Memory leakage of TTree::Fill()

Hello, all

//how to compile : g++ -o test test.cc `root-config --cflags --libs`
#include "TFile.h"
#include "TTree.h"

unsigned int pid, sid, tof, pl, pr, epoch;
int main()
{

    TFile* rootfile = new TFile("test.root", "recreate");
    TTree* roottree = new TTree("EventTree", "DC-TOF Event Data");
    roottree->Branch("pid", &pid, "pid/i");
    roottree->Branch("sid", &sid, "sid/i");
    roottree->Branch("tof", &tof, "tof/i");
    roottree->Branch("pl", &pl, "pl/i");
    roottree->Branch("pr", &pr, "pr/i");
    roottree->Branch("epoch", &epoch, "epoch/i");

    pid=sid=tof=pl=pr=epoch=100;
    while(true) {
        roottree->Fill();
    }

    roottree->Write();
    rootfile->Close();
}

With the above code, I monitored the memory usage of it using ‘top -p [pid of test]’.
It continued to increase its memory slowly so that it was crashed eventually.
I suspect TTree::Fill(). Is it normal? Or, is there any solution?

★ ★ ★ ★ ★

TASK DETAILS:
According to the forum post about memory leakage of TTree::Fill(), what command was used to monitor the memory usage of the code?

★ ★ ★ ★ ★

At the DFT-HSE06 level, hexagonal TaNiCu [P-6m2, No. 187] shows a bulk modulus B0 of 202 GPa.

At the DFT-PBEsol level, cubic CaPb3F8 [Pm-3m, No. 221] shows a bulk modulus B0 of 79 GPa.

According to DFT-HSE06, tetragonal YScGe [P4/nmm, No. 129] has a bulk modulus B0 of 78 GPa.

At the SevenNet-l3i5 (machine-learned potential) level, ZrTiTa10 [C2/m] shows a bulk modulus B0 of 173 GPa.

At the DFT-PBEsol level, MgAs2 [Pna21] shows a bulk modulus B0 of 45 GPa.

At the PET-MAD-S 1.6 (machine-learned potential) level, tetragonal W2Ta2Si7Ge [I4mm, No. 107] shows a bulk modulus B0 of 176 GPa.

According to DFT-r2SCAN, tetragonal In5P4As [I-4m2, No. 119] has a bulk modulus B0 of 66 GPa.

At the MACE-MPA-0 (machine-learned potential) level, TaIrTiAl [F-43m] (remark: not the ground state) shows a bulk modulus B0 of 220 GPa.

At the DFT-HSE06 level, orthorhombic CoBiS [Pmn21, No. 31] shows a bulk modulus B0 of 105 GPa.

According to MACE-MPA-0 (machine-learned potential), BaSrHf3S8 [Cm] has a bulk modulus B0 of 51 GPa.

At the DFT-PBEsol level, tetragonal Au3Hg2In3Te8 [P-4, No. 81] shows a bulk modulus B0 of 48 GPa.

According to GFN1-xTB (tight binding), cubic Al8P7As [F-43m, No. 216] has a bulk modulus B0 of 69 GPa.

Sc4AlC2Sb (space group P-6m2) was studied in r²SCAN, where its λ_dip (reflectance) equals 410 nm and its dip reflectivity R_dip equals 35 %.

Within HSE, K2PuI4Br2 (space group C2/m, #12) is found to have a computed direct band gap of 1.50 eV.

AsSBr (space group P21/c, #14) was studied in r2SCAN+rVV10, where its Bader volume averaged over As sites equals 18.9 Å³, its Bader volume averaged over S sites equals 25.6 Å³ and its Bader volume averaged over Br sites equals 33.4 Å³.

Within r2SCAN+rVV10, BaAg2Te2 (space group Pnma, #62) is found to have a ΔE(VB1–VB2) of 0.15 eV.

Within r²SCAN, Pd2Cu3Zn (space group C2/m, #12) is found to have a N_4d(E_F) of Pd in states/(eV·Pd atom) of 0.24, a N_3d(E_F) of Cu in states/(eV·Cu atom) of 0.096 and a N_3d(E_F) of Zn in states/(eV·Zn atom) of 0.008.

Pd4AlSi (space group Pnma) was studied in r²SCAN, where its volume equals 14.6 Å^3/atom.

double perovskite Ca2MnReO6 was studied in r2SCAN+U, where its N_3d(E_F) of Ca in states/(eV·Ca atom) equals 0.010, its N_3d(E_F) of Mn in states/(eV·Mn atom) equals 0.022, its N_5d(E_F) of Re in states/(eV·Re atom) equals 0.36 and its N_2p(E_F) of O in states/(eV·O atom) equals 0.037.

EuAtBr (space group Pnma, #62) was studied in r2SCAN+rVV10, where its EFG V_zz (Eu) equals 3.10 ×10²¹ V/m², its quadrupole asymmetry parameter for europium equals 0.64, its Eu quadrupolar coupling constant C_Q (absolute value) equals 67.7 MHz, its highest ν_NQR(Eu) equals 19.0 MHz, its EFG V_zz (At) equals -18.7 ×10²¹ V/m² and its quadrupole asymmetry parameter for astatine equals 0.05.

Within r2SCAN+rVV10 shifted to the HSE06 gap, K2LiPaS4 (space group P2/m, #10) is found to have an index of refraction at 589 nm for light polarized 46° from the c-axis of 2.14, a refractive index at 589 nm for light polarized along b of 2.35 and an index of refraction at 589 nm along a principal axis tilted 28° from a of 2.42.

Within r²SCAN, Ag2ZnAl3 (space group P4/mmm, #123) is found to have an ω_p of 8.20 eV, a root-mean-square Fermi velocity of 11.8 ×10⁵ m/s, a resistivity–mean free path product (ρλ) of 9.00 ×10⁻¹⁶ Ω m², a minimum plasma frequency of 7.43 eV, a maximum plasma frequency of 8.56 eV and a resistivity–mean free path product along the best axis of 8.37 ×10⁻¹⁶ Ω m².

C16H18Cl2N2OZn (space group P-1, #2) was studied in r2SCAN+rVV10, where its EFG V_zz (Zn) equals 5.67 ×10²¹ V/m², its quadrupole asymmetry parameter for zinc equals 0.32, its Zn quadrupolar coupling constant C_Q (absolute value) equals 16.7 MHz, its highest ν_NQR(Zn) equals 4.92 MHz, its EFG V_zz (O) equals 16.7 ×10²¹ V/m² and its quadrupole asymmetry parameter for oxygen equals 0.58.

Rb5CuAs2 (space group P63/mmc, #194) was studied in r2SCAN+rVV10, where its E_form equals -0.42 eV/atom.

Within r²SCAN, Mg2NbIn4 (space group I4/mmm) is found to have a volume of 22.7 Å^3/atom.

LaAuGa3 (space group Cmcm) was studied in r²SCAN, where its unscreened plasma energy of the conduction electrons equals 5.23 eV, its lowest bare plasma energy over all polarisations equals 4.64 eV, its lowest plasmon energy equals 13.03 eV, its plasmonic quality factor −ε_1/ε_2 at 633 nm equals 0.10, its solar absorptance α_s (opaque) equals 39 % and its visible light transmission (VLT) through a 10 nm film equals 21 %.

PbUTaS6 (space group P-31c, #163) was studied in r2SCAN+rVV10 shifted to the HSE06 gap, where its computed optical absorption onset relative to E_g equals 0.46 eV, its direct-transition absorption onset at α = 10 × 10⁴ cm⁻¹ equals 1.99 eV, its direct contribution to the absorption coefficient at 589 nm equals 19 per μm and its maximum theoretical PV efficiency for a 0.5-micrometer-thick absorber (direct absorption only) equals 20.5 %.

La6Ge2C (space group P21/c) was studied in r²SCAN, where its saturation magnetic polarisation J_s equals 0.16 T and its electron spin polarisation at ε_F equals 23 %.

Task: estimate the r2SCAN result for a (112)-oriented tetragonal AgAuF₄ surface (I4/mcm, no. 140) (F-terminated, with 2 F beneath, from the bulk band edges).
Answer: CBM depth below vacuum 6.23 eV

Q: What does HSE06 give for the (110) surface of CuGaTeS (I212121) (ending in CuGaTe2 over CuGaS2, from the bulk band edges)?
A: The CBM depth below vacuum is 4.13 eV.

Q: What does r2SCAN+rVV10 give for the (10-10) surface of RbMgCl3 (P63/mmc) (ending in 2 Cl over RbMg2Cl, from the bulk band edges)?
A: The CBM depth below vacuum is 1.45 eV.

Q: What does HSE06 give for the (001) surface of MgCdS2 (P-4m2) (ending in half a plane of Cd over S and Cd, from the bulk band edges)?
A: The CBM depth below vacuum is 3.34 eV.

★ ★ ★ ★ ★

ANSWER BOX:
top -p [pid of test]